I accuse a government that seems to think that by outbidding the Islamists it will also outflank them.

I accuse the host of MPs and government officials who cannot help but take their own personal bigotries along to the parliament, or to the multitude of government bodies, national and local, from which they exercise unchecked, brutal yet at the same time hopelessly inept authority.

I accuse those state bodies who believe that by bolstering the Salafi trend they are undermining the Muslim Brotherhood, and who like to occasionally play to bigoted anti-Coptic sentiments, presumably as an excellent distraction from other more serious issues of government.

But most of all, I accuse the millions of supposedly moderate Muslims among us; those who’ve been growing more and more prejudiced, inclusive and narrow minded with every passing year.

I accuse those among us who would rise up in fury over a decision to halt construction of a Muslim Center near ground zero in New York, but applaud the Egyptian police when they halt the construction of a staircase in a Coptic church in the Omranya district of Greater Cairo.

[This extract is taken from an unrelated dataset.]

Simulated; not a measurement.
{"formula": "Pb3(PO4)2", "space_group": "C2/c", "property": "surface energy and band edges", "of": {"face": "(1 0 0)", "termination": "half a plane of Pb, with O at 1.36 Å beneath it as cut"}, "method": {"name": "r²SCAN on a slab, with HSE06 for the band edges that are marked so", "program": "dft", "known_error": "In our tests on ten faces, ionisation energies were on average 0.4 eV off in HSE06 and 0.8 in r²SCAN, and up to 1.1 and 1.7 too low (MgO), and seven faces' affinities 0.3 and 0.4 eV off on average, and up to 0.9 and 1.2; the surface energy is untested."}, "notes": ["The cut leaves half of one plane on each side, and a face that ends in a whole plane can have very different values.", "The cut breaks 7.7 Pb–O (2.43 to 2.77 Å) bonds per nm², for the two new faces together.", "The slab is bare and stoichiometric. A learned potential (PET-OMat) chose its cut and starting positions, from which r²SCAN relaxed it, with its middle held. A reconstruction may have been missed.", "The remaining notes are on the crystal's structure and ground state.", "The gap in r²SCAN is typically 20 to 30% too narrow, by our tests.", "With spin–orbit coupling a gap in r²SCAN is usually too narrow, so it needn't be nearer the real one than the gap without."], "values": {"surface_energy_J_per_m2": 0.28, "ionisation_energy_eV": 5.64, "electron_affinity_eV": 1.78, "ionisation_energy_hse06_eV": 6.13, "electron_affinity_hse06_eV": 1.49, "gap_at_face_eV": 3.86, "tensile_surface_stress_averaged_over_directions_N_per_m": 0.2, "outer_atoms_move_out_from_slab_middle_A": {"Pb": -0.44}}, "structure": {"cell": {"a": 11.008, "b": 8.802, "c": 8.897, "beta": 113.11}, "sites": [["Pb", "4e", 0, 0.0869, 0.25], ["Pb", "8f", 0.1474, 0.4538, 0.9389], ["P", "8f", 0.2133, 0.2017, 0.6994], ["O", "8f", 0.134, 0.3022, 0.2374], ["O", "8f", 0.1589, 0.0817, 0.5612], ["O", "8f", 0.1579, 0.3609, 0.6429], ["O", "8f", 0.1734, 0.157, 0.8429]], "relaxed_in": "r²SCAN", "starting_structure": "a measured one from the Crystallography Open Database", "slab": {"atoms": 104, "thickness_A": 20.2, "surface_cell": {"a": 8.8, "b": 8.9, "gamma": 90.0}}}, "ground_state": {"method": "r²SCAN", "program": "dft", "energy_above_hull_meV_per_atom": 0, "magnetic_order": "none"}, "notes_on_the_results": {"notes": ["The values leave out spin–orbit coupling, which takes the crystal's gap from 3.86 to 3.57 eV, and can move both band edges."]}, "run_times": {"this_property": ["The learned potential PET-OMat, first guess at the structure, which DFT may not use (26 atoms): 9 s on 4 vCPUs (AMD EPYC).", "The learned potential PET-OMat, screening and relaxations of candidate slabs, 3 runs (at most 128 atoms): from 2.4 min (1 face) to 11 min (13 faces) on 16 vCPUs, summing to 16 min.", "r²SCAN relaxation in a fixed cell, 3 runs (cell with vacuum): from 39 s (78 atoms, 4 k-points, 7 steps) to 80 s (104 atoms, 4 k-points, 7 steps) on 16 vCPUs (Intel Xeon), summing to 3.1 min.", "r²SCAN relaxation in a fixed cell, 2 runs (52 atoms, cell with vacuum): 3.6 min (9 k-points, 12 steps) and 7.6 min (6 k-points, 7 steps) on 4 vCPUs.", "r²SCAN single point, 6 runs (cell with vacuum): from 22 s (52 atoms, 4 k-points) to 75 s (104 atoms, 9 k-points) on 16 vCPUs (Intel Xeon), summing to 4.2 min.", "r²SCAN single point, 4 runs: from 18 s (26 atoms, 45 k-points) to 70 s (52 atoms, 9 k-points, cell with vacuum) on 4 vCPUs, summing to 2.1 min.", "r²SCAN single point with band energies, 2 runs (9 k-points, cell with vacuum): 1.8 min (78 atoms, bands at 17 k-points) and 2.5 min (104 atoms, bands at 20 k-points) on 16 vCPUs (Intel Xeon).", "r²SCAN single point with band energies (26 atoms, 18 k-points, bands at 1 k-point): 19 s on 4 vCPUs (Intel Xeon).", "HSE06 single point with band energies (26 atoms, 18 k-points, bands at 1 k-point): 24 s on 16 vCPUs (Intel Xeon).", "HSE06 single point, 2 runs (4 k-points, cell with vacuum): 75 s (52 atoms) and 3.0 min (78 atoms) on 16 vCPUs (Intel Xeon).", "Together these used 9.7 vCPU-hours.", "These runs were for 3 cuts of its faces together."]}}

I’ve been around, and I have heard you speak, in your offices, in your clubs, at your dinner parties: “The Copts must be taught a lesson,” “the Copts are growing more arrogant,” “the Copts are holding secret conversions of Muslims”, and in the same breath, “the Copts are preventing Christian women from converting to Islam, kidnapping them, and locking them up in monasteries.”

I accuse you all, because in your bigoted blindness you cannot even see the violence to logic and sheer common sense that you commit; that you dare accuse the whole world of using a double standard against us, and are, at the same time, wholly incapable of showing a minimum awareness of your own blatant double standard.

And finally, I accuse the liberal intellectuals, both Muslim and Christian who, whether complicit, afraid, or simply unwilling to do or say anything that may displease “the masses”, have stood aside, finding it sufficient to join in one futile chorus of denunciation following another, even as the massacres spread wider, and grow more horrifying.

In the remainder of the letter there are interesting indications of how Egyptians – or at least some of them – see the United States as a sort of big brother, to be appealed to for rescue when Egyptians are overwhelmed by their own political-religious conflicts:

A few years ago I wrote in the Arabic daily Al-Hayat, commenting on a columnist in one of the Egyptian papers. The columnist, whose name I’ve since forgotten, wrote lauding the patriotism of an Egyptian Copt who had himself written saying that he would rather be killed at the hands of his Muslim brethren than seek American intervention to save him.

Addressing myself to the patriotic Copt, I simply asked him the question: where does his willingness for self-sacrifice for the sake of the nation stop. Giving his own life may be quite a noble, even laudable endeavor, but is he also willing to give up the lives of his children, wife, mother? How many Egyptian Christians, I asked him, are you willing to sacrifice before you call upon outside intervention, a million, two, three, all of them?

Yet Shakrallah himself would like his people to outgrow the need to appeal to Uncle Sam:

Our options, I said then and continue to say today are not so impoverished and lacking in imagination and resolve that we are obliged to choose between having Egyptian Copts killed, individually or en masse, or run to Uncle Sam. Is it really so difficult to conceive of ourselves as rational human beings with a minimum of backbone so as to act to determine our fate, the fate of our nation?

That, indeed, is the only option we have before us, and we better grasp it, before it’s too late.

It’s a fine clarion-call of a letter. But will it change anything?